10. Compliance with Laws

The contract should stipulate that all activities conducted under the agreement will comply with relevant laws and regulations. Depending on the industry, there may be specific regulatory requirements that need to be addressed in the contract.  For example, if you were a builder you need to comply with the Building Codes.

 

11. Notices

The contract should specify how notices should be given (e.g., in writing, via email) and to whom and all the necessary email and physical addresses for sending notices need to be current and accurate.  There should also be a mechanism for updating any changes to these details.

 

12. Miscellaneous Provisions

There are some miscellaneous items that need to go into a compliant contract as follows:

  • Entire Agreement which states that the contract represents the full agreement between the parties and supersedes any previous discussions or agreements

 

  • Amendment Process to understand how the contract can be amended, typically requiring written agreement from all parties.

 

  •  Assignment of the contract or its obligations can be undertaken to to another party without your consent.

 

13. Signatures and Dates

Ensure the contract is properly executed with signatures from all parties.
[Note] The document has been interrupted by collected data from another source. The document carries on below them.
Computed values

With DFT (LDA), we obtain for TiAuZn2 (F-43m) a formation energy from the elements of -0.3 eV per atom.
Calculations on monoclinic VTiWSi₆ (P2) with DFT-PBEsol yield a formation energy from the elements of -0.6 eV per atom.
With optB86b-vdW, we obtain for tetragonal Mn₃CoSn₈ (P422) (remark: doubtful: it includes the strain energy of another functional's geometry) a formation energy from the elements of 0.0 eV per atom.
Calculations on MnCd3Se4 (P-42m) with DFT (LDA) (remark: doubtful: it includes the strain energy of another functional's geometry) yield a formation energy from the elements of -0.4 eV per atom.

| crystal | system | theory | remark | transition level below conduction band (+1/-1, between each charge's most stable site, counting only the hydride at -1) [eV] | transition level below conduction band (+1/-1, between each charge's most stable site) [eV] |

Note the date when the contract becomes effective, which may differ from the signing date. Ensure dates are included and each page of the contract is authorised with initials apart from the pages where signatures appear.

 

Conclusion

Carefully reviewing a contract before signing is essential for protecting your business interests. Understanding each of these key considerations can help you negotiate more favourable terms and avoid potential legal issues down the line. If there are areas of the contract that are unclear or seem unfavourable, it’s important to discuss these with the other party or seek legal advice.

Remember, a well-drafted contract is a foundation for a successful business relationship and protects your hard earmed assets.